▶ _What you will do_: For the data below, give again exactly the lines from the one containing "C222, no. 21" through the one containing "R-3m, no. 166", both ends included, and no others.

(Items from a dataset)

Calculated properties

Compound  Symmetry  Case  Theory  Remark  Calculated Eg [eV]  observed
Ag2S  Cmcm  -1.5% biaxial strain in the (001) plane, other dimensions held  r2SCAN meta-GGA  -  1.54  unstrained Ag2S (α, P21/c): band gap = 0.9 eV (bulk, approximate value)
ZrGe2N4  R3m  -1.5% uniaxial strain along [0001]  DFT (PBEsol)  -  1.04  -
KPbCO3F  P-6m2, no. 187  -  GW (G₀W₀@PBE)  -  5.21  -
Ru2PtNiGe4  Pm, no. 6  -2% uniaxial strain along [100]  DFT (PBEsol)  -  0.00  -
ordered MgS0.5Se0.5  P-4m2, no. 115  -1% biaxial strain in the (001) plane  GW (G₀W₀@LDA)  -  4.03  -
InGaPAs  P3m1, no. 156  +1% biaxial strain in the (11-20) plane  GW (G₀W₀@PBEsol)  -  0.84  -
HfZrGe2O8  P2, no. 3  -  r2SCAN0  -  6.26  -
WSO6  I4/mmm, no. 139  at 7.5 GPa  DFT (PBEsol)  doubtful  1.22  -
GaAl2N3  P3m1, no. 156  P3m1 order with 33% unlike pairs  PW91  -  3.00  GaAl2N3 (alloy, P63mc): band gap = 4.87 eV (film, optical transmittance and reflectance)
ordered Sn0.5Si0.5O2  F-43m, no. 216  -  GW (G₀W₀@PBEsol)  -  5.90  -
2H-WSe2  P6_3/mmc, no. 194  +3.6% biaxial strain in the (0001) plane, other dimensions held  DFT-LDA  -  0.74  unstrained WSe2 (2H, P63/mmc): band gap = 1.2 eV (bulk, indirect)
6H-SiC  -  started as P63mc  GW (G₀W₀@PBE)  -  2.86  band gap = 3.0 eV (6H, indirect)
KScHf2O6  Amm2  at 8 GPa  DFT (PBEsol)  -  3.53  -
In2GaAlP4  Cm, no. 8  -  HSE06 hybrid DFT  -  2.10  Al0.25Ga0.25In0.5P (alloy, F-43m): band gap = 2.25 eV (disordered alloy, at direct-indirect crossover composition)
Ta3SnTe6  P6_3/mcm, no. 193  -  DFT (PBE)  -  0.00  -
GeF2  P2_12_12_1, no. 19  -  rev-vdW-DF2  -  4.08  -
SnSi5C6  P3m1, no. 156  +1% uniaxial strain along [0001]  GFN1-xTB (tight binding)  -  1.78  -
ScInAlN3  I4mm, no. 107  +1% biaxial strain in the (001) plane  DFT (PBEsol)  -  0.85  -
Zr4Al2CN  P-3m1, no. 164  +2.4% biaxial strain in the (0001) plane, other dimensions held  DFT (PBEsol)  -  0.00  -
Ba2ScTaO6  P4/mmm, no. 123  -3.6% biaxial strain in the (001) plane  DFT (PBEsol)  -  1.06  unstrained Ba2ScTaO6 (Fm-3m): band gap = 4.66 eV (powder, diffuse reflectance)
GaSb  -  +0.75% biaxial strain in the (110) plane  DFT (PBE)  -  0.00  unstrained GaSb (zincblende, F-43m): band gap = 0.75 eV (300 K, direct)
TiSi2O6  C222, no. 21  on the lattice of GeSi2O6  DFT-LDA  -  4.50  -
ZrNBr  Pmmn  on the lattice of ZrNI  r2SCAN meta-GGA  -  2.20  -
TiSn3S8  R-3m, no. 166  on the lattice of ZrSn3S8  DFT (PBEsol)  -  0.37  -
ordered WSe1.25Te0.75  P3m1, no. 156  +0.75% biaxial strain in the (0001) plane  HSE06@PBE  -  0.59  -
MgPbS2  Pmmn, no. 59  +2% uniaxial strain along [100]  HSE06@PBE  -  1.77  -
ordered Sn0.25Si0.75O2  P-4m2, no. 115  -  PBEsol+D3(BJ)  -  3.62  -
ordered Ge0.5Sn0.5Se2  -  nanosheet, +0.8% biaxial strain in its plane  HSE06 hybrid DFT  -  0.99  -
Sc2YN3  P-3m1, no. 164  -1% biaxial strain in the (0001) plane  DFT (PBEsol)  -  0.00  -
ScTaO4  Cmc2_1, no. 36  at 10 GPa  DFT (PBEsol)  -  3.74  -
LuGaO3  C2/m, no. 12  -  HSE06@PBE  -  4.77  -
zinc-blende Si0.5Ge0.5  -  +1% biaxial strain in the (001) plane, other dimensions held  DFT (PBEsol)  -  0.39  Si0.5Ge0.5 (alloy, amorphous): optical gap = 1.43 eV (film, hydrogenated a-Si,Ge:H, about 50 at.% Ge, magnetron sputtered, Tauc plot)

▶ _Task solution_:
TiSi2O6  C222, no. 21  on the lattice of GeSi2O6  DFT-LDA  -  4.50  -
ZrNBr  Pmmn  on the lattice of ZrNI  r2SCAN meta-GGA  -  2.20  -
TiSn3S8  R-3m, no. 166  on the lattice of ZrSn3S8  DFT (PBEsol)  -  0.37  -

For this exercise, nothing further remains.